Now a sub-district of Green Point, it is closely associated with neighbouring Bo-Kaap.
While not as literally colourful as Bo-Kaap, the distinctive Cape Dutch and Georgian architecture set this vibrant area apart with a quaint, village feel while being one of the residential areas closest to the city centre. In 1966 it was declared a white group area and coloured and black residents were moved to the Cape Flats. It is now a National Preservation Area.
De Waterkant itself has a cosmopolitan vibe with its cafes, art galleries, boutiques and funky restaurants and bars. It’s also close to other popular attractions and destinations, including the V&A Waterfront, Sea Point promenade and the park and stadium in Green Point proper.
The central location makes walking an easy option, but the My CiTi bus route along the Main Road also allows for easy access along the coast, from Green Point all the way to Hout Bay.
“This is a unique place to live and properties here are filled with character and charm,” says Linda Kagan, Pam Golding Properties sectional title specialist for the Atlantic Seaboard.
It has become popular as a suburb for high-end guest cottages and upmarket residential apartments, she sayss.
Pam Golding Properties’ City Bowl and Atlantic Seaboard offices both manage real estate in this eclectic area.
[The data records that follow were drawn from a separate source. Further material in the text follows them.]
Si -10.103 -5.106 5.018
Si -5.077 -10.205 5.06
Si -5.123 -5.115 5.083
P -11.546 -11.588 6.322
P -6.419 -11.518 6.31
P -8.917 -8.901 6.264
P -3.742 -8.847 6.281
P -6.459 -6.459 6.309
P -11.514 -6.395 6.271
P -3.79 -3.771 6.312
P -8.867 -3.727 6.315
Si -10.219 -7.657 7.63
Si -10.214 -12.782 7.688
Si -5.113 -12.765 7.699
Si -12.76 -10.224 7.657
Si -7.694 -10.212 7.67
Si -5.109 -7.678 7.68
Si -12.753 -5.104 7.667
Si -7.653 -5.081 7.663
P -11.409 -14.136 9.038
P -14.082 -11.444 9.048
P -9.022 -11.432 9.036
P -11.419 -8.99 9.026
P -6.328 -9.028 9.047
P -14.123 -6.306 9.039
P -9.002 -6.322 9.013
P -6.337 -14.091 9.063

One Si vacancy (P32Si23, charge -2), loosely relaxed in r2SCAN:
55
Lattice="-10.2185 0 0 0 -10.2185 0 -5.1093 -5.1093 10.2275" pbc="T T T"
Si -2.518 -7.701 0.037
Si -2.569 -2.557 0
Si -7.688 -2.533 0.06
P -8.994 -8.983 1.189
P -3.9 -9.038 1.174
P -6.314 -6.304 1.208
P -1.183 -6.318 1.176
P -9.051 -3.936 1.163
P -3.916 -3.904 1.209
P -6.286 -1.17 1.162
P -1.235 -1.224 1.189
Si -7.707 -10.295 2.557
Si -2.496 -10.158 2.601
Si -10.281 -7.724 2.601
Si -5.107 -7.686 2.558
Si -7.694 -5.113 2.568
Si -2.534 -5.111 2.559
Si -10.146 -2.515 2.558
Si -5.108 -2.525 2.568
P -3.736 -11.55 3.936
P -8.937 -11.502 3.885
P -11.452 -8.986 3.943
P -6.491 -8.888 3.908
P -8.888 -6.484 3.935
P -3.725 -6.493 3.922
P -11.552 -3.727 3.911
P -6.488 -3.733 3.933
Si -5.116 -10.214 5.102
Si -10.223 -5.103 5.101
Si -5.098 -5.12 5.059
P -6.475 -11.565 6.293
P -11.029 -11.01 6.31
P -9.423 -9.407 6.305
P -3.766 -8.856 6.299
P -11.583 -6.451 6.299
P -6.46 -6.466 6.295
P -3.755 -3.756 6.296
P -8.874 -3.745 6.295
Si -7.667 -5.106 7.65
Si -5.116 -12.769 7.65
Si -10.183 -12.694 7.672
Si -7.742 -10.254 7.67
Si -12.704 -10.163 7.666
Si -10.275 -7.735 7.663
Si -5.113 -7.671 7.674
Si -12.769 -5.106 7.673
P -11.41 -14.076 9.003
P -6.292 -14.146 9.034
P -14.08 -11.416 8.969
P -6.363 -9.027 9.005
P -9.021 -6.359 8.968
P -14.138 -6.3 9.046
P -8.972 -11.465 9.106
P -11.46 -8.977 9.113
Si -12.771 -12.76 10.226

One Si vacancy (P32Si23, charge -3, atomic moments summing to 0.5 μB), relaxed in r2SCAN:
55
Lattice="-10.2185 0 0 0 -10.2185 0 -5.1093 -5.1093 10.2275" pbc="T T T"
Si -7.667 -2.545 0.026
Si -7.673 -7.738 0.059
Si -2.531 -7.598 0.056
P -9.008 -9.078 1.129
P -3.943 -8.996 1.175
P -6.366 -6.301 1.23
P -9.023 -3.897 1.208
P -3.874 -3.935 1.191
P -6.285 -1.238 1.212
P -1.24 -1.185 1.175
P -1.141 -6.636 1.492
Si -7.688 -10.179 2.457
Si -2.484 -5.174 2.509
Si -5.081 -2.595 2.543
Si -10.224 -2.524 2.543
Si -2.571 -10.19 2.582
Si -5.123 -7.645 2.565
Si -7.731 -5.135 2.652
P -3.749 -11.602 3.903
P -8.883 -11.514 3.888
P -6.478 -8.871 3.903
P -11.669 -8.799 3.87
P -8.883 -6.464 3.912
P -3.759 -6.45 3.929
P -11.558 -3.751 3.898
P -6.451 -3.733 3.905
Si -10.31 -10.155 5.003
Si -10.119 -5.093 5.047
Si -5.102 -10.222 5.058
Si -5.126 -5.11 5.097
P -11.543 -11.552 6.292
P -6.443 -11.529 6.309
P -8.912 -8.859 6.262
P -3.753 -8.875 6.273
P -6.457 -6.471 6.309
P -11.538 -6.386 6.286
P -3.785 -3.76 6.314
P -8.855 -3.721 6.308
Si -10.24 -7.653 7.641
Si -5.113 -12.762 7.693
Si -10.188 -12.739 7.666
Si -12.771 -10.23 7.658
Si -7.692 -10.191 7.654
Si -5.077 -7.662 7.672
Si -12.754 -5.082 7.685
Si -7.661 -5.09 7.661
P -11.388 -14.084 9.019
P -6.332 -14.101 9.048
P -9.009 -11.392 9.043
P -11.44 -8.996 9.029
P -6.319 -9.023 9.027
P -9.017 -6.317 9.018
P -14.098 -11.44 9.055
P -14.131 -6.289 9.061
Si -7.669 -7.674 10.223

One interstitial P atom (P33Si24, charge +1), loosely relaxed in r2SCAN:
57
Lattice="-10.2185 0 0 0 -10.2185 0 -5.1093 -5.1093 10.2275" pbc="T T T"
Si -7.656 -7.652 0.049
Si -2.628 -2.514 0.129
P -3.998 -9.051 1.195
P -9.021 -9.016 1.167
P -6.328 -6.277 1.206
P -9.046 -3.882 1.206
P -3.972 -3.911 1.224
P -6.315 -1.211 1.174
P -1.222 -1.174 1.222
P -1.431 -6.434 1.345
Si -7.649 -10.21 2.552
Si -2.603 -10.194 2.575
Si -10.137 -7.698 2.619
Si -5.125 -7.646 2.574
Si -7.69 -5.09 2.582
Si -10.227 -2.526 2.601
Si -5.16 -2.541 2.6
Si -2.647 -4.981 2.699
P -3.773 -11.565 3.947
P -8.849 -11.536 3.928
P -11.616 -8.801 3.93
P -6.502 -8.826 3.946
P -3.774 -6.458 3.973
P -8.861 -6.44 3.97
P -11.59 -3.674 4.008
P -6.533 -3.725 3.974
Si -10.231 -10.192 5.067
Si -5.123 -10.194 5.099
Si -10.243 -5.1 5.14
Si -5.159 -5.111 5.115
P -11.595 -11.578 6.191
P -6.479 -11.524 6.299
P -3.719 -8.867 6.256
P -8.921 -8.849 6.291
P -6.455 -6.493 6.307
P -11.596 -6.437 6.333
P -8.878 -3.768 6.315
P -3.803 -3.758 6.293
Si -10.284 -12.782 7.624
Si -12.692 -10.19 7.599
Si -4.98 -7.609 7.633
Si -5.167 -12.793 7.651
Si -7.788 -10.265 7.651
Si -10.247 -7.663 7.694
Si -12.821 -5.088 7.684
Si -7.666 -5.138 7.679
P -11.479 -14.097 9.013
P -14.046 -11.411 8.959
P -9.138 -11.43 9.025
P -6.466 -8.903 8.965
P -6.334 -14.159 9.058
P -11.428 -9.012 9.057
P -14.155 -6.259 9.074
P -9.031 -6.322 9.05
P -6.024 -10.909 9.651
Si -7.799 -12.844 10.143
Si -12.791 -7.661 10.22

One interstitial P atom (P33Si24, charge +3), loosely relaxed in r2SCAN:
57
Lattice="-10.2185 0 0 0 -10.2185 0 -5.1093 -5.1093 10.2275" pbc="T T T"
Si -2.658 -2.454 0.084
P -0.679 -4.435 0.693
P -9.021 -9.028 1.16
P -3.878 -8.969 1.197
P -6.302 -6.309 1.162
P -3.974 -3.903 1.196
P -6.363 -1.236 1.196
P -1.209 -1.137 1.197
P -1.352 -6.431 1.321
P -8.902 -3.761 1.322
Si -7.684 -10.217 2.555
Si -2.56 -10.185 2.579
Si -10.121 -7.728 2.619
Si -5.115 -7.648 2.556
Si -7.604 -5.21 2.619
Si -5.147 -2.553 2.578
Si -2.662 -5.047 2.651
Si -10.286 -2.451 2.651
P -3.753 -11.58 3.92
P -6.472 -8.861 3.901
P -8.857 -11.537 3.971
P -11.598 -8.815 3.959
P -8.837 -6.494 3.983
P -3.796 -6.474 3.973
P -11.58 -3.752 3.976
P -6.515 -3.734 3.96
Si -10.219 -10.184 5.135
Si -5.114 -10.219 5.081
Si -10.216 -5.118 5.145
Si -5.148 -5.112 5.138
P -11.57 -11.569 6.274
P -6.448 -11.597 6.267
P -3.735 -8.884 6.267
P -8.84 -8.835 6.307
P -11.58 -6.475 6.301
P -6.498 -6.492 6.306
P -8.858 -3.752 6.299
P -3.761 -3.761 6.277
Si -5.1 -12.79 7.647
Si -7.713 -10.317 7.6
Si -12.761 -10.233 7.647
Si -5.016 -7.619 7.6
Si -10.237 -12.791 7.654
Si -10.216 -7.656 7.683
Si -12.758 -5.094 7.656
Si -7.676 -5.115 7.682
P -6.454 -8.879 8.941
P -6.263 -14.166 9.028
P -11.404 -14.143 9.048
P -14.123 -11.428 9.016
P -9.063 -11.407 9.034
P -11.385 -9.07 9.028
P -14.143 -6.269 9.033
P -9.083 -6.249 9.056
Si -7.689 -12.826 10.092
Si -12.725 -7.643 10.092
Si -12.765 -12.783 10.214

One interstitial P atom (P33Si24, charge -1), loosely relaxed in r2SCAN:
57
Lattice="-10.2185 0 0 0 -10.2185 0 -5.1093 -5.1093 10.2275" pbc="T T T"
Si -2.575 -7.624 0.016
Si -7.611 -2.567 0.017
P -8.998 -8.988 1.224
P -6.322 -6.293 1.205
P -8.977 -3.909 1.209
P -3.878 -3.856 1.195
P -6.267 -1.203 1.208
P -1.193 -1.175 1.225
P -3.805 -9.048 1.293
P -1.141 -6.386 1.278
Si -7.632 -10.212 2.554
Si -5.07 -7.665 2.561
Si -7.66 -5.111 2.634
Si -2.509 -5.111 2.552
Si -10.186 -2.542 2.553
Si -5.064 -2.521 2.633
Si -2.507 -10.234 2.67
Si -10.161 -7.673 2.665
P -8.821 -11.574 3.928
P -6.445 -8.836 3.923
P -3.738 -6.434 3.925
P -11.559 -3.737 3.918
P -3.699 -11.57 4.024
P -11.532 -8.861 4.015
P -8.826 -6.479 4.02
P -6.469 -3.708 3.966
Si -10.164 -10.228 5.131
Si -5.057 -10.175 5.094
Si -10.222 -5.123 5.094
Si -5.094 -5.076 5.095
P -11.624 -11.546 6.226
P -6.44 -11.525 6.237
P -8.848 -8.766 6.225
P -8.866 -3.742 6.231
P -3.737 -8.834 6.306
P -11.564 -6.438 6.312
P -6.406 -6.412 6.321
P -3.764 -3.76 6.326
Si -10.415 -12.943 7.519
Si -7.445 -9.966 7.521
Si -5.117 -12.724 7.664
Si -12.758 -10.202 7.662
Si -10.194 -7.639 7.663
Si -5.011 -7.547 7.684
Si -12.84 -5.154 7.687
Si -7.668 -5.065 7.657
P -11.506 -14.222 9.02
P -6.35 -14.049 9.01
P -14.121 -11.384 9.045
P -11.368 -9.028 9.027
P -6.156 -8.881 9.018
P -9.009 -6.274 9.042
P -14.109 -6.278 9.111
P -9.745 -12.113 9.388
P -8.267 -10.624 9.389
Si -12.771 -12.779 10.212
Si -7.61 -7.623 10.205

One interstitial P atom (P33Si24, charge +2, atomic moments summing to 0.3 μB), loosely relaxed in r2SCAN:
57
Lattice="-10.2185 0 0 0 -10.2185 0 -5.1093 -5.1093 10.2275" pbc="T T T"
Si -7.678 -2.538 0.009
Si -7.647 -7.675 0.101
Si -2.63 -2.509 0.138
P -9.037 -9.029 1.194
P -3.993 -9.043 1.182
P -6.323 -6.272 1.211
P -9.042 -3.88 1.207
P -3.98 -3.907 1.225
P -6.323 -1.188 1.192
P -1.219 -1.17 1.218
P -1.408 -6.414 1.329
Si -7.664 -10.216 2.58
Si -2.604 -10.19 2.563
Si -10.144 -7.687 2.622
Si -5.123 -7.651 2.566
Si -7.688 -5.084 2.586
Si -10.231 -2.526 2.593
Si -5.159 -2.527 2.599
Si -2.647 -4.982 2.687
P -8.865 -11.557 3.946
P -3.764 -11.563 3.946
P -11.625 -8.801 3.923
P -6.499 -8.824 3.948
P -3.767 -6.475 3.963
P -8.857 -6.439 3.971
P -11.587 -3.68 3.995
P -6.52 -3.726 3.969
Si -10.254 -10.196 5.073
Si -5.122 -10.193 5.095
Si -10.242 -5.096 5.142
Si -5.158 -5.127 5.102
P -11.619 -11.562 6.239
P -6.474 -11.53 6.288
P -8.928 -8.851 6.278
P -3.745 -8.847 6.276
P -6.485 -6.488 6.306
P -11.598 -6.439 6.329
P -8.885 -3.753 6.323
P -3.795 -3.776 6.268
Si -10.283 -12.765 7.643
Si -5.18 -12.835 7.613
Si -7.786 -10.261 7.625
Si -12.705 -10.144 7.619
Si -5.02 -7.596 7.638
Si -10.254 -7.667 7.684
Si -12.821 -5.096 7.678
Si -7.682 -5.129 7.681
P -14.026 -11.495 8.925
P -11.486 -14.091 9.019
P -9.128 -11.409 9.034
P -6.473 -8.903 8.96
P -9.034 -6.338 9.041
P -6.331 -14.166 9.053
P -11.421 -9.007 9.077
P -14.16 -6.265 9.078
P -5.879 -10.916 9.608
Si -7.783 -12.832 10.145

One interstitial Si atom (P32Si25, charge +4), relaxed in r2SCAN:
57
Lattice="-10.2185 0 0 0 -10.2185 0 -5.1093 -5.1093 10.2275" pbc="T T T"
Si -0.017 -5.095 0.003
Si -7.608 -7.723 0.123
Si -2.648 -2.464 0.118
P -9.044 -9.046 1.204
P -3.91 -8.975 1.207
P -6.286 -6.287 1.205
P -3.977 -3.894 1.199
P -6.358 -1.205 1.205
P -1.219 -1.135 1.201
P -1.325 -6.4 1.306
P -8.93 -3.787 1.307
Si -7.683 -10.227 2.59
Si -2.583 -10.183 2.59
Si -10.143 -7.713 2.645
Si -5.103 -7.646 2.59
Si -7.62 -5.189 2.646
Si -2.643 -5.004 2.639
Si -10.329 -2.471 2.64
Si -5.148 -2.531 2.588
P -3.76 -11.572 3.945
P -6.493 -8.836 3.936
P -8.867 -11.592 3.967
P -11.609 -8.819 3.962
P -8.858 -6.475 4.004
P -3.739 -6.464 3.969
P -11.614 -3.72 3.991
P -6.512 -3.722 3.962
Si -10.239 -10.205 5.121
Si -5.128 -10.204 5.091
Si -5.126 -5.091 5.123
Si -10.237 -5.096 5.154
P -11.612 -11.561 6.297
P -6.494 -11.554 6.278
P -8.875 -8.834 6.292
P -3.776 -8.84 6.277
P -6.497 -6.455 6.292
P -11.606 -6.448 6.317
P -8.884 -3.727 6.314
P -3.772 -3.717 6.299
Si -5.216 -12.821 7.624
Si -7.753 -10.273 7.62
Si -12.728 -10.118 7.622
Si -5.057 -7.579 7.617
Si -10.253 -12.759 7.675
Si -10.236 -7.646 7.672
Si -12.793 -5.078 7.676
Si -7.687 -5.095 7.671
P -14.021 -11.529 8.961
P -6.457 -8.874 8.962
P -9.049 -6.282 9.042
P -6.307 -14.164 9.065
P -11.426 -14.124 9.056
P -9.088 -11.38 9.058
P -11.386 -9.026 9.064
P -14.17 -6.245 9.057
Si -7.73 -12.805 10.133
Si -12.745 -7.604 10.132

P in place of one Si atom (P65Si47, charge +1), relaxed in r2SCAN:
112
Lattice="10.2185 10.2185 0 -10.2185 10.2185 0 0 10.2185 10.2275" pbc="T T T"
Si -2.547 2.548 0.001
Si 2.554 2.561 0.004
Si -2.547 7.672 0
Si 7.668 7.674 0.007
P -1.186 3.899 1.192
P -3.888 6.312 1.19
P 1.213 6.316 1.187
P -6.307 9.018 1.193
P -1.179 9.026 1.169
P 3.924 9.028 1.167
P -9.006 11.418 1.209
P -3.89 11.419 1.188
P 1.21 11.414 1.19
P 6.343 11.418 1.217
P -6.293 14.134 1.173
P -1.179 14.13 1.169
P 3.924 14.123 1.169
P -3.89 16.535 1.195
P 1.218 16.547 1.217
P -1.174 19.249 1.192
Si 2.564 5.112 2.548
Si 5.094 7.655 2.549
Si -5.109 12.769 2.546
Si -2.548 15.316 2.549
Si -2.542 5.109 2.56
Si -0.008 7.659 2.552
Si -7.647 10.235 2.572
Si -2.545 10.212 2.551
Si 2.559 10.21 2.553
Si -10.205 12.775 2.572
Si -0.01 12.761 2.552
Si 5.093 12.757 2.559
Si 2.56 15.308 2.557
Si -0.029 17.868 2.576
Si 5.11 17.874 2.557
Si -2.553 20.408 2.579
P -1.372 6.477 3.94
P -3.763 8.865 3.915
P 1.336 8.867 3.914
P -6.463 11.586 3.943
P -1.372 11.574 3.936
P 3.727 11.575 3.941
P -8.87 13.993 3.923
P -3.77 13.976 3.913
P 1.337 13.964 3.917
P 6.445 13.975 3.906
P -6.482 16.687 3.936
P -1.38 16.67 3.948
P 3.744 16.676 3.927
P -3.786 19.073 3.929
P 1.329 19.095 3.968
P -1.365 21.79 3.989
Si 0 5.126 5.113
Si -5.095 10.222 5.112
Si 0.001 10.224 5.113
Si 5.097 10.222 5.115
Si -5.112 15.33 5.104
Si 0 15.318 5.114
Si 5.112 15.33 5.124
P -0.001 20.442 5.112
P 1.363 21.788 6.238
P -1.335 8.868 6.313
P -3.729 11.577 6.289
P 1.371 11.574 6.293
P -6.447 13.975 6.32
P -1.338 13.966 6.311
P 3.77 13.976 6.313
P -8.847 16.694 6.287
P -3.745 16.677 6.301
P 1.38 16.671 6.28
P 6.482 16.688 6.292
P -6.455 19.084 6.31
P -1.328 19.096 6.258
P 3.786 19.074 6.297
P -3.756 21.804 6.286
P -1.348 24.211 6.303
Si 2.552 20.406 7.648
Si -5.096 12.759 7.67
Si 0.01 12.763 7.675
Si -2.561 15.308 7.671
Si 2.548 15.315 7.678
Si 7.654 15.33 7.679
Si -10.211 17.878 7.674
Si -5.112 17.875 7.67
Si 0.029 17.868 7.652
Si 5.123 17.875 7.678
Si -7.673 20.429 7.675
Si 7.658 20.427 7.674
Si -2.572 20.451 7.656
Si -5.11 22.989 7.681
Si -0.015 22.993 7.655
Si 2.542 25.544 7.668
P -1.21 11.413 9.034
P -6.331 16.529 9.037
P -1.217 16.545 9.009
P 3.89 16.534 9.032
P -3.913 19.236 9.035
P 1.174 19.248 9.038
P -6.33 21.638 9.039
P -1.213 21.635 9.019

Properties currently listed include a two-bedroom apartment in a secure complex for R5.2million and a stylish double-volume, loft apartment for R4.5m.
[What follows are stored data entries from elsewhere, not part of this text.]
Co 15.855 19.616 3.65
Co 26.478 23.243 3.685
Co 29.106 23.219 3.688
Co 31.732 23.222 3.68
Co 23.862 23.308 3.662
Co 23.832 19.199 3.76
Co 26.447 19.223 3.827
Co 31.777 19.194 3.812
Co 29.112 19.206 3.852
N 22.445 20.271 4.451
Co 27.861 17.148 4.724
Co 30.275 17.132 4.731
Co 25.458 17.143 4.787
Co 25.405 13.009 4.939
Co 27.849 12.988 4.908
Co 23.074 17.112 4.933
Co 22.955 13.084 4.99
Co 20.51 13.214 5.036
Co 25.135 0.784 5.143
Co 22.536 0.867 5.127
Co 19.928 0.986 5.105
Co 17.311 1.12 5.079
Co 14.695 1.227 5.05
Co 25.227 4.83 5.069
Co 22.678 4.906 5.064
Co 20.113 5.01 5.053
Co 18.072 13.364 5.084
Co 15.626 13.48 5.13
Co 20.673 17.331 5.055
Co 18.226 17.476 5.095
Co 13.254 17.647 5.122
Co 15.748 17.58 5.113
Co 18.534 21.528 5.14
Co 15.939 21.638 5.109
Co 13.364 21.713 5.093
Co 27.734 0.741 5.154
Co 30.331 0.731 5.151
Co 21.118 21.405 5.216
Co 26.468 21.231 5.292
Co 29.108 21.212 5.308
Co 31.749 21.199 5.284
Co 23.863 21.284 5.27
Co 26.66 15.059 5.618
Co 29.07 15.054 5.599
Co 18.689 3.067 5.729
Co 16.057 3.207 5.675
Co 24.163 10.993 5.745
Co 24.243 15.082 5.685
Co 23.884 2.842 5.792
Co 26.46 2.778 5.803
Co 29.035 2.753 5.806
Co 21.296 2.941 5.769
Co 21.71 11.092 5.787
Co 19.268 11.228 5.834
Co 21.802 15.182 5.765
Co 19.369 15.355 5.813
Co 16.917 15.481 5.846
Co 17.131 19.57 5.832
Co 14.583 19.656 5.826
Co 22.54 23.36 5.842
Co 19.908 23.474 5.805
Co 17.301 23.606 5.779
Co 14.7 23.706 5.761
Co 14.452 15.571 5.869
Co 19.68 19.436 5.865
Co 27.79 23.228 5.867
Co 30.42 23.215 5.865
Co 25.168 23.266 5.861
Co 22.406 19.239 5.994
Co 25.175 19.222 6.021
Co 27.786 19.212 6.029
Co 30.44 19.199 6.019
Co 26.659 17.135 6.924
Co 29.069 17.146 6.897
Co 31.474 17.113 6.941
Co 24.266 17.153 7.035
Co 24.179 13.039 7.143
Co 26.628 12.996 7.098
Co 29.069 12.983 7.084
Co 16.003 1.179 7.242
Co 26.499 4.805 7.248
Co 23.953 4.864 7.246
Co 21.398 4.954 7.239
Co 18.818 5.069 7.22
Co 21.732 13.143 7.196
Co 19.291 13.289 7.239
Co 21.872 17.225 7.202
Co 29.032 0.729 7.332
Co 23.837 0.819 7.312
Co 26.434 0.756 7.328
Co 21.232 0.922 7.293
Co 18.62 1.054 7.271
Co 16.85 13.427 7.287
Co 19.456 17.41 7.261
Co 16.991 17.535 7.285
Co 14.503 17.619 7.298
Co 19.83 21.46 7.341
Co 17.234 21.587 7.299
Co 14.651 21.681 7.278
Co 22.486 21.329 7.438
Co 25.149 21.241 7.452
Co 27.783 21.217 7.482
Co 30.427 21.203 7.481
Co 30.275 15.045 7.787
Co 25.451 15.061 7.823
Co 27.865 15.057 7.782
Co 19.996 3 7.93
Co 17.376 3.139 7.883
Co 22.937 11.037 7.942
Co 25.39 10.959 7.909
Co 23.027 15.13 7.901
Co 13.402 23.739 7.931
Co 15.999 23.662 7.948
Co 25.173 2.806 7.978
Co 27.748 2.76 7.983
Co 22.592 2.886 7.96
Co 20.488 11.157 7.989
Co 18.049 11.3 8.037
Co 20.584 15.268 7.973
Co 18.144 15.421 8.01
Co 15.686 15.533 8.037
Co 21.02 19.382 8.042
Co 18.415 19.514 8.019
Co 15.858 19.617 8.008
Co 13.313 19.686 8.003
Co 26.475 23.242 8.042
Co 29.105 23.216 8.045
Co 31.732 23.222 8.037
Co 23.851 23.299 8.024
Co 21.219 23.41 7.994
Co 18.604 23.544 7.968
Co 23.725 19.267 8.124
Co 26.449 19.212 8.199
Co 29.106 19.206 8.21
Co 31.777 19.194 8.17
Co 25.473 17.12 9.148
Co 27.867 17.148 9.081
Co 30.277 17.133 9.088
Co 25.407 13.009 9.294
Co 27.85 12.987 9.265
Co 22.953 13.084 9.347
Co 23.096 17.183 9.294
Co 20.511 13.216 9.397
Co 18.073 13.364 9.442
Co 20.683 17.342 9.406
Co 15.626 13.48 9.488
Co 18.232 17.477 9.454
Co 13.254 17.647 9.48
Co 15.75 17.58 9.471
Co 21.151 21.389 9.536
Co 18.526 21.527 9.495
Co 15.941 21.638 9.466
Co 13.364 21.713 9.45
Co 26.463 21.216 9.648
Co 31.748 21.199 9.642
Co 23.821 21.264 9.592
Co 29.105 21.209 9.667
Co 24.242 15.067 10.033
Co 26.662 15.056 9.978
Co 29.071 15.054 9.956
Co 17.299 23.606 10.138
Co 14.7 23.706 10.118
Co 22.339 19.303 10.198
Co 19.707 19.452 10.203
Co 17.136 19.569 10.192
Co 14.584 19.655 10.183
Co 27.787 23.222 10.224
Co 30.419 23.214 10.222
Co 25.161 23.264 10.208
Co 22.535 23.354 10.173
Co 19.909 23.478 10.154
Co 25.083 19.211 10.333
Co 27.777 19.209 10.389
Co 30.436 19.199 10.375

Melanie Stavropoulos, of Pam Golding Properties, says homes priced correctly in this sought-after village do sell. “The area attracts plenty of tourists and properties are often used for Airbnb or as guest houses.”
Mandy Mitoulis, Pam Golding Properties agent for the Atlantic Seaboard, says many owners in the area live overseas, and either let their homes or use them as their Cape Town base when they are here on holiday or for work.
Closer to the city centre, on the periphery of De Waterkant, is 117 On Strand, a mixed-use residential development that sold out while still under construction, says Taryn Lewis, Pam Golding Properties agent for the City Bowl. The development offers a Virgin Active Health Club, three floors of premium grade offices, two floors of specialist retail stores and underground parking.
According to Property24, the average price of apartments in De Waterkant has increased steadily from R1.2m in 2012 to R3.2m in 2017.
Almost a third – 31% – of owners have had their homes for 11 years or more, and 38% have owned for fewer than five years.